Pеtitioners were each given substantial prison terms upon their conviction, following a jury trial, of conspiring to violate Federal drug control laws (US Code, tit 21, § 812; § 841, subd [a], par [1]; § 841, subd [b], par [1], cl [A]), and their convictions were affirmed (United States v Sisca,
The princiрal issue presented is whether petitioners may now be prosecuted for criminal possession of dangerous drugs where one of the overt acts alleged and proved in their Federal conspiracy prosecution was possession of the same drugs which form the basis of the State prosecution. Resolution of the issue turns on the meaning and effect of CPL 40.20 which, insofar as is here pertinent, reads:
"2. A person may not be separately prosecuted for two offenses based upon the same act or criminal transaction unlеss:
"(a) The offenses as defined have substantially different elements and the acts establishing one offense are in the main clearly distinguishable from those establishing the other; or
"(b) Each of the offenses as defined contains an element which is not an element of the other, and the statutory provisions defining such offenses are designed to prevent very different kinds of harm or evil; or
*563 "(c) One of such offenses consists of criminal possession of contraband matter and the other offense is one involving the use of such contraband matter, other than a sale thereof’.
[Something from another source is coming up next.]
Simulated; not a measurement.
{"formula": "LaRh3B", "space_group": "Pm-3m", "property": "Bader charges", "method": {"name": "r²SCAN, with Bader's analysis of the density", "program": "our DFT code", "known_error": "In our tests on over 100 crystals, our DFT code's and VASP's mean charges of an element differed by 0.01 e in the median, and by about 0.3 e at most, in perchlorates, where our DFT code's match a calculation with all the electrons."}, "notes": ["A Bader charge is not an oxidation state: in a salt it's usually smaller, and in an alloy it also counts how the atoms share the space.", "Our own script averages the atoms' charges, and gives any maximum of the density on a bond between two like atoms of a non-metal or metalloid to those atoms.", "Electrons between the atoms, as in an electride, count as an atom's unless the density has a maximum there."], "caution": "The crystal's structure or ground state is in some doubt; see the notes after the results.", "values": {"mean_charges_e": {"La": 1.49, "Rh": -0.45, "B": -0.13}, "mean_basin_volumes_Å3": {"La": 18.1, "Rh": 17.3, "B": 7.2}}, "structure": {"cell": {"a": 4.258}, "sites": [["La", "1a", 0, 0, 0], ["Rh", "3c", 0, 0.5, 0.5], ["B", "1b", 0.5, 0.5, 0.5]], "relaxed_in": "r²SCAN", "starting_structure": "a measured one from the Crystallography Open Database"}, "ground_state": {"method": "r²SCAN", "program": "our DFT code", "energy_above_hull_meV_per_atom": 0, "magnetic_order": "ferromagnetic", "kind_of_order_is_decided_in_this_method": false}, "notes_on_the_results": {"notes": ["The remaining notes are on the crystal's structure and ground state.", "The magnetic order is undecided, since the lowest states are too close to rank with confidence. DFT often gives a metal weak moments that the real one lacks, so this one's may not be real."]}, "run_times": {"this_property": ["Our DFT code, r²SCAN single point with Bader charges (5 atoms, 1,024 k-points, spin-polarised): 18 s on 4 vCPUs (AMD EPYC)."]}}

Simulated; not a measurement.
{"formula": "NaCa2OsO6", "space_group": "P2_1/c", "property": "band gap", "method": {"name": "HSE06, without phonons or spin–orbit coupling", "program": "dft", "known_error": "In our one test on a magnet of a 4d or 5d metal HSE06's gap was about 2 eV wider than the measured one, and in 44 magnetic insulators of 3d metals it missed by 0.7 eV on average."}, "notes": ["The least direct gap is taken within one spin.", "HSE06 with spin–orbit coupling isn't set up here for magnets.", "Spin–orbit coupling, which is left out, may change this gap.", "An atomic sphere holds only a third to three quarters of a 4d or 5d ion's spin.", "Coordinates of k are in the reciprocal axes of the conventional cell.", "The remaining notes are on the crystal's structure and ground state.", "Without a U, r²SCAN can turn an insulating oxide or halide with moments into a metal.", "The magnetic orders were compared without spin–orbit coupling, which is strong on Os, and can change which is lowest.", "r²SCAN can give a metal moments that are too large, or that the real one lacks, and can choose the wrong order."], "caution": "Some of these results are doubtful; see the notes after them.", "structure": {"cell": {"a": 5.445, "b": 5.789, "c": 9.437, "beta": 123.55}, "sites": [["Na", "2a", 0, 0, 0], ["Ca", "4e", 0.2196, 0.0708, 0.7396], ["Os", "2d", 0.5, 0, 0.5], ["O", "4e", 0.1639, 0.1708, 0.4507], ["O", "4e", 0.2772, 0.7309, 0.4306], ["O", "4e", 0.3925, 0.052, 0.2741]], "relaxed_in": "r²SCAN", "starting_structure": "a calculated one from the Alexandria database"}, "values": {"band_gap_eV": 1.2, "gap_type": "indirect, but nearly direct", "valence_top_at": "zone-boundary point k = (0.5, 0, 0)", "conduction_bottom_at": "Γ", "least_direct_gap_eV": 1.22, "least_direct_gap_at": "zone-boundary point k = (0.5, 0, 0)", "band_gap_with_spin_orbit_eV": null, "sizes_of_the_largest_moments_within_atomic_spheres_μB": {"Os": 0.43}}, "ground_state": {"method": "r²SCAN", "program": "dft", "energy_above_hull_meV_per_atom": 0, "band_gap_eV": 0.0, "band_gap_with_spin_orbit_eV": 0.0, "magnetic_order": "ferromagnetic", "kind_of_order_is_decided_in_this_method": false}, "notes_on_the_results": {"notes": ["Both edges belong to the majority spin.", "HSE06 can hold up moments and open a false gap in a compound of a 4d or 5d metal that is really a metal, as many ruthenates and molybdates are.", "The structure was relaxed as a metal's, since r²SCAN leaves it no gap.", "The remaining notes are on the crystal's structure and ground state.", "The magnetic order is undecided, since the lowest states are too close to rank with confidence."]}, "run_times": {"this_property": ["HSE06 single point with band energies (20 atoms, 60 k-points, bands at 11 k-points, spin-polarised): 2.2 min on 16 vCPUs (AMD EPYC).", "HSE06 single point with band energies (20 atoms, 60 k-points, bands at 5 k-points, spin-polarised): 67 s on 16 vCPUs (AMD EPYC).", "Together these used 53 vCPU-minutes."]}}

The facts are not in dispute and may be briefly summarized. Information obtained from electronic and visual surveillance conducted by the New York Joint Task Force between September 28, 1971 and December 15, 1971 disclosed that petitioners and others were part of a large, wholesale narcotics distribution organization operating in New York City, Westchester County and New Jersey. On the morning of December 15, 1971, petitioners Willie Abraham, Margaret Logan and Walter Grant were observed entering the Bronx, New York, residence of рetitioner Robert Hoke and his wife, Lily, carrying empty shopping bags or, in Grant’s case, with a collapsed valise. When they departed, Abraham, Logan and Grant left with their once empty receptacles, filled. They were then followed to different distribution points where they were arrested. Searches conducted incident to the arrests revealed that they each had pver pne pound of heroin in their possession. A subsequent search of the Hoke residence produced large amounts of narcotics, money, weapоns and drug packaging materials.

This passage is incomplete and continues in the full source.